The Lovely Bones opens with the murder of 14-year-old Susie Salmon, and she narrates as she looks on from the afterlife. It is as much about Susie moving on and letting go of her attachment to her life as it is about what goes on for those she has left behind.
Susie’s family is (obviously) devastated by her death. Her sister Lindsay is hit hard, as everyone sees Susie when they look at her. Her father, Jack, becomes combative with the police and suspicious about Susie’s death, eventually narrowing in on their neighbor as a suspect. Her mother becomes more and more distant, as what was previously a mild dissatisfaction with her live becomes unbearable. Susie’s little brother, Buckley, is only four when she is murdered, and does not understand for some time that she will not be coming back.

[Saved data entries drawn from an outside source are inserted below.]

Formula	System	Method	Remark	Quadrupole coupling C_Q of ¹⁷O [MHz]
low-density a-InGaZnO₄ (ρ = 4.75 g/cm³)	O atom (bonded to 2 Ga and 1 Zn at 1.87 to 2.03 Å), defect-free, melt-quenched sample 5	LAK on r2SCAN geometries	such values missed their lab check; a learned potential made the glass; the sign means little, as η is near 1	4.90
Ir1 Lu6 Te2 (P-62m)
functional: MACE-MPA-0 (machine-learned potential)
remark: doubtful: the cell is unstable against strain in DFT
B0: 76 GPa

Al1 Ti4 V1 (Amm2)
functional: PET-MAD-S 1.6 (machine-learned potential)
B0: 112 GPa

Br3 Ca3 Sb1 (Pm-3m)
functional: DFT-PBEsol
B0: 33 GPa

CuAgHgSiS4 (Pc)
functional: PET-OMat-S (machine-learned potential)
B0: 62 GPa

C1 N1 Zr3 (Imm2)
functional: PET-OMat-S (machine-learned potential)
B0: 164 GPa

Cs2PbZn2S4 (C2/m)
functional: DFT-PBEsol
B0: 31 GPa

Hf1 Se8 Sn1 Ta2 (P2/m)
functional: rVV10
B0: 31 GPa

half-Heusler TiIrAs
functional: DFT-r2SCAN
B0: 186 GPa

Simulation summary

* rhombohedral Ni<sub>4</sub>MgS<sub>6</sub> (space group R-3, rhombohedral), -1.5% strain along the [0001] axis, no transverse cell relaxation: r²SCAN N(E) within ~0.4 eV of E<sub>F</sub> 0.571 states/eV per atom, total energy per atom referenced to zero strain 2.114 meV/atom, uniaxial stress (tension positive) -2.813 GPa
* hexagonal TiSnO<sub>2</sub> (space group P-6, hexagonal): PBE+U N(E) within ~0.4 eV of E<sub>F</sub> 0.450 states/eV per atom
* orthorhombic PdSi<sub>4</sub> (space group Ccce, orthorhombic): r²SCAN N(E) within ~0.4 eV of E<sub>F</sub> 0.223 states/eV per atom, ω<sub>max</sub>(Γ) of the simulation cell 392.8 1/cm
* hexagonal Sn<sub>2</sub>SSe<sub>3</sub> (space group P-6m2, hexagonal): optB88-vdW N(E) within ~0.4 eV of E<sub>F</sub> 0.418 states/eV per atom
* monoclinic Hf<sub>3</sub>CN<sub>2</sub> (space group C2/m, monoclinic), C2/m-ordered, unlike-pair fraction 39%: AM05 N(E) within ~0.4 eV of E<sub>F</sub> 0.245 states/eV per atom
* pyrite-type ruthenia, P = 3 GPa: GGA-PBE N(E) within ~0.4 eV of E<sub>F</sub> 0.488 states/eV per atom
* tetragonal NiCoW<sub>8</sub>Si<sub>2</sub> (space group P422, tetragonal), biaxially strained by -1.5% in the (001) plane: GGA-PBEsol N(E) within ~0.4 eV of E<sub>F</sub> 0.557 states/eV per atom, total energy per atom referenced to zero strain 12.38 meV/atom, average in-plane normal stress (+ tensile, − compressive) -9.331 GPa
* Ru2Cu5Al5 (space group R3), +2% biaxial strain in the (0001) plane: GGA-PBE N(E) within ~0.4 eV of E<sub>F</sub> 0.449 states/eV per atom, total energy per atom referenced to zero strain 7.072 meV/atom, average in-plane normal stress (+ tensile, − compressive) 4.042 GPa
DFT results

1. CdMgTe₂ (space group P-4m2): r2SCAN+rVV10 static dielectric constant 8.7
2. TlSbP₂Se₆ (space group P2₁): r2SCAN+rVV10 formation energy per atom -0.26 eV per atom
3. Sr₄SiN₄ (space group P-1): DFT-HSE06 calculated energy gap 2.02 eV
4. CrGeSbO₆ (space group P4₂nm): r2SCAN+U calculated density 6.15 g/cm3, energy relative to the most stable decomposition products -1 meV atom⁻¹
5. RbSb₂Se₄(10-1) surface (space group P-1): the study of adsorption in HSE06 (starting from r2SCAN+rVV10's structures) hydrogen adsorption energy calculated with the HSE06 hybrid functional 0.76 eV
6. Er2Si2O7 (space group P21/c): DFT-HSE06 (remark: 4f levels left out) calculated Eg (direct) 6.79 eV, calculated band gap with SOC 6.72 eV
7. ZnK₆S₄ (space group P6₃mc): DD-RSH-CAM with spin-orbit coupling calculated energy gap 4.25 eV
8. NiTeO3 (space group Pnma), double counting: following, kelvin: 600: r2SCAN+DMFT at 600 K magnetic-ion contribution to the states at the poorer edge of the DMFT gap (0 if there is no gap or a wide band sets it) 30 %
9. Sc₂SrS₄ (space group Pnma): DFT-r2SCAN formation energy per atom -2.32 eV per atom
10. C4O8N8Cl4 (space group P21/c): DFT-HSE06 calculated Eg (direct) 2.62 eV
11. Nb₂SeF₁₄ (space group P2₁/c): r2SCAN+rVV10 G-modulus 6 GPa, E 16 GPa
12. InRe₄Hf₅ (space group P4/mmm): DFT-r2SCAN atomic volume 18.3 Å^3/atom
13. YMg8Cu4 (space group I4/mmm), (110) surface: DFT-r2SCAN electron work function 3.73 eV
14. Sc₄SeS₂ (space group Cmcm): r2SCAN+rVV10 formation energy per atom -1.72 eV per atom
15. BiScCa (space group I4/mmm): DFT-PBEsol total magnetic moment per atom 0.21 μB/atom
16. La3Pd4Sb4 (space group Immm): DFT-r2SCAN atomic volume 24.7 Å^3/atom
17. Ag₂Eu₃ (space group P4/mbm): DFT-r2SCAN total magnetic moment per atom 4.49 μB/atom
18. SnIn₄CoLu (space group P4/mmm): r2SCAN+rVV10 atomic volume 21.6 Å^3/atom
19. NbCu₂NaS₄ (space group Ama2): r2SCAN+rVV10 calculated density 3.42 g/cm3, energy relative to the most stable decomposition products 35 meV atom⁻¹, atomisation energy per atom 4.41 eV per atom
20. Zr₂Sb₂H(001) surface (space group P-4m2): DFT-r2SCAN E_surf 0.23 J m-2
21. MgCa₃O (space group Pm-3m): r2SCAN+rVV10 atomic volume 24.2 Å^3/atom
22. NbHf₂Ge₂(210) surface (space group P4/mbm): DFT-r2SCAN E_surf 2.27 J m-2
23. Mo₂Ba₃O₉ (space group R-3c), Agᵢ defect: r2SCAN, against HSE06's band edges donor ionization energy ΔED from the conduction band edge 0.58 eV, depth of the defect's deepest level from the nearer band edge 1.17 eV, acceptor CTL w.r.t. VBM 3.63 eV
24. YAu4Si2 (space group Cmmm), (010) surface: DFT-r2SCAN Ead (intact N₂, r2SCAN) -0.12 eV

Calculated properties

AM05 run on trigonal C3HfTi2 [P-3m1, No. 164], P = 10 GPa finished: theoretical band gap E_g = 0.00 eV
LDA+SOC run on tetragonal ordered Mg0.5Zn0.5S0.5Se0.5 [P-4m2, No. 115], +1% (001) biaxial strain finished: theoretical band gap E_g = 1.78 eV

Calculated properties

r2SCAN meta-GGA run on ZrAuAl (F-43m) (remark: doubtful) finished: κl,avg (300 K) = 20.39 W m-1 K-1, Tr(κL)/3 at 300 K with zero isotopic mass variance = 20.62 W m-1 K-1
PET-MAD-S 1.6 (machine-learned potential) run on lanthanum fluoroselenide (P6_3/mmc) finished: κl,avg (300 K) = 4.403 W m-1 K-1, in-plane (⊥ c) lattice thermal conductivity at 300 K = 4.637 W m-1 K-1, c-axis lattice thermal conductivity at 300 K = 3.936 W m-1 K-1, Tr(κL)/3 at 300 K with zero isotopic mass variance = 4.495 W m-1 K-1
DFT results

SbP4O12 [P21] | r2SCAN | convex hull distance ΔE_hull 73 meV/atom | cohesive energy per atom 4.96 eV atom⁻¹ | ρ 2.87 g/cm^3 | formation energy with SOC -2.005 eV atom⁻¹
Computed values

At the DFT (r2SCAN) level, BeZrP2 (I-42d) shows a formation energy of -0.52 eV per atom.
According to Boltzmann equation in r2SCAN, with Mg's mass set to 65.4, Co2MgO4 (Fd-3m) (temperature: 300, mass of: Mg, mass: 65.4) has a share of κ_lat due to interband phonon tunnelling at 300 K (r2SCAN, Boltzmann equation, mass substitution on one element) of 1.82 %, a r2SCAN BTE 4ph share of heat-carrying phonon scattering at T = 300 K with mass substitution on one element of 2.4 %, a phonon MFP at 50% κL accumulation at 300 K from the r2SCAN BTE with the atomic mass of one element modified of 146.2 nm, a r2SCAN phonon thermal conductivity in the a direction at 300 K from Boltzmann transport theory with one element's mass artificially altered of 50.93 W/(m K), a b-direction κph at 300 K from the Peierls–Boltzmann equation at the r²SCAN level, with one element assigned a different atomic mass of 50.93 W/(m K) and a κph ∥ c (300 K, phonon BTE, DFT-r2SCAN, modified mass for one element) of 50.93 W/(m K).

Without getting into too much plot summary, I will simply say that The Lovely Bones has many things going for it. Sebold writes with great empathy for her characters, and great understanding. She also populates the book with interesting, enigmatic characters at the margins, from Ruana Singh, the mother of a boy who had a crush on Susie, to Holly, Susie’s best friend in heaven.
The Lovely Bones is ultimately an easily relatable, instantly sympathetic story of moving through grief and loss. What sets it apart is its unfailing empathy, and its focus on not only a grieving family, but a murdered girl learning to cope with her own death. Though it deals with complex people and relationships, it is simple and forthright in telling the story.